3D graphs were then plotted by taking x being input force, y being lean angle, β, and z being the distance travelled by the transporter. Point of global maxima was identified, which symbolizes the combination of input values the yields the farthest distance travelled by the transporter.
Next we wanted to see how our simulink results compared to the SimulationX results, so we modelled the segway in SimX, SimX does not require the system equations to be first derived, so this was a good sanity check that we derived the system equations correctly. Once again a broad then narrow search optimization technique was used and the results plotted in a 3D graph with the same axis as from Simulink. Some python code was written to parse, cleanup, and ultimately plot the SimX data.

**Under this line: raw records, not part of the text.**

Computed values

compound  symmetry  functional  remark  result
TiO2 (101) [P4_2/mnm] on a trigonal SrSb2O6 (10-11) substrate, lattice match 2  -  r2SCAN+rVV10 with HSE06 band edges  -  valence offset (film less substrate) 1.34 eV; conduction offset (film less substrate) -0.144 eV
bcc Li (110) grown on η′-Cu6Sn5 (100)  -  r2SCAN+rVV10  -  work of separation 1.88 J/m²; shortest distance across 2.55 Å; contact potential -1.39 eV
monoclinic ZnSiO3 (100) grown on rhombohedral ScCl3 (0001)  -  r2SCAN+rVV10  -  work of separation 0.314 J/m²; shortest distance across 2.54 Å; interface dipole 0.859 eV
IrO2 on InGaP2(001)  -  r2SCAN  -  interface energy -1.36 J/m²
trigonal Sb2Te (0001)/antiperovskite Sr3BiN (100) contact, lattice match 2  -  r2SCAN+rVV10 with HSE06 band edges  this method failed a lab check: a barrier's change between two metals on one substrate  electron barrier 0.741 eV
WC-type NbN  -  r2SCAN with HSE06's edges  -  Schottky barrier for electrons against GaN(10−10) by r2SCAN with HSE06's edges 1.15 eV; Schottky barrier for holes against GaN(10−10) by r2SCAN with HSE06's edges 2.05 eV
BaSrPb6  P3m1  r2SCAN  -  formation energy -0.46 eV per atom
tetragonal Ba2SnO4 (001) on a PbFCl-type CaHBr (001) substrate  -  r2SCAN+rVV10 with HSE06 band edges  -  valence offset (film less substrate) 2.18 eV; conduction offset (film less substrate) 1.45 eV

DFT results

- amorphous SiO2 with 4.1 OH per nm², reaction [C4H10O3P]* + Ru(tmm)(CO)3 → [C4H10O3P]Ru(tmm)(CO)2* + CO (Ru(tmm)(CO)3 = tricarbonyl(trimethylenemethane)ruthenium) at a full inhibitor layer of butylphosphonic acid (bound by BuPO3H2 + OH* → PC4H10O3* + H2O; 3.4 per nm²), less one molecule per cell,, 1.45 nm² cell, gas at 10 Pa: transition-state theory on r²SCAN+rVV10 (remark: not checked against measurements; an unconfirmed saddle; one patch of a glass that a learned potential made; the slab has a lower form; with estimated vibrations) log10 of net reaction events per site per second at 150 °C, disregarding competing reactions -14.3, log10 of net reaction events per site per second at 250 °C, disregarding competing reactions -11.9, log10 of net reaction events per site per second at 350 °C, disregarding competing reactions -10.3
- amorphous Al2O3 with 7.2 OH per nm², reaction Hf(OiPr)4 → Hf(OiPr)3* + OiPr* (Hf(OiPr)4 = tetraisopropoxohafnium), 2.22 nm² cell, gas at 10 Pa: transition-state theory on r²SCAN+rVV10 (remark: this method missed its lab check on sticking probabilities; a higher saddle may lie on the way; an unconfirmed saddle; includes a surface proton's move; one patch of a glass that a learned potential made; other bonds change too; the product can fall back, so it assumes a further step that takes 1 s; the saddle may be that of another motion; the slab has a lower form; with estimated vibrations) log10 of net reaction events per site per second at 150 °C, disregarding competing reactions 2.2, log10 of net reaction events per site per second at 250 °C, disregarding competing reactions 1.8, log10 of net reaction events per site per second at 350 °C, disregarding competing reactions 1.5, log10 of net reaction events per site per second at 450 °C, disregarding competing reactions 1.0
- β-Si3N4(0001) with 6.0 OH and 6.0 NH per nm², reaction O-H* + Hf(NMe2)4 → O-Hf(NMe2)3* + HNMe2 (Hf(NMe2)4 = tetrakis(dimethylamido)hafnium), 1.50 nm² cell, gas at 10 Pa: transition-state theory on HSE06-D3(BJ)//r²SCAN+rVV10 (remark: r2SCAN+rVV10 missed its lab check on sticking probabilities; a lower path may exist; the slab has a lower form) log10 of net reaction events per site per second at 150 °C, disregarding competing reactions 4.1, log10 of net reaction events per site per second at 250 °C, disregarding competing reactions 4.1, log10 of net reaction events per site per second at 350 °C, disregarding competing reactions 4.0, log10 of net reaction events per site per second at 450 °C, disregarding competing reactions 3.7
- native copper oxide modeled as Cu2O(100) with 5.6 bridging OH nm⁻², reaction [C4H9O3P]H* + HfCl4 → [C4H9O3P]HfCl3* + HCl at a full inhibitor layer of butylphosphonic acid (bound by BuPO3H2 + OH* → PC4H10O3* + H2O; 5.6 per nm²), less one molecule per cell,, 1.43 nm² cell, gas at 10 Pa: transition-state theory on r²SCAN+rVV10 (remark: not checked against measurements; a chelated product may be lower; from a constrained structure, not a true saddle; the reference layer relaxed to a lower form; with estimated vibrations) log10 of net reaction events per site per second at 150 °C, disregarding competing reactions -11.2, log10 of net reaction events per site per second at 250 °C, disregarding competing reactions -9.1, log10 of net reaction events per site per second at 350 °C, disregarding competing reactions -7.6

The results of the simulations showed that the system is incredibly sensitive to changes in both thrust force and user lean angle. In Simulink, it was found that the optimal conditions for maximum distance travelled before tipping were at a thrust force of 170 N and a lean angle of -0.2 radians, resulting in a maximum distance of 12.3 m. In SimulationX, the maximum distance was achieved at a thrust force of 110 N and a beta angle of 11 degrees, yielding a maximum displacement of only 9.15 m. The difference between the two platforms highlights a key topic: while Simulink is great for theoretical models and analysis, SimulationX is more accurate as it accounts for physical interactions and constraints.
Two Axis Gantry Control
The project focused on building and programming an STM32 to control a two-axis machine over UART and with a potentiometer and implenting safety stops and homing. I implemented interrupts, to detect when motors had hit their endstops and prevent the machine from continuining in that direction. In addition UART, was used to control the position from the computer and an ADC was charecterized to enable precisely setting both axis position via a potentiometer. The final demo of this involved showing that the machine safely stopped at the endpoints, as well as a race to position the center of the machine over a target as precisely and fast as possible.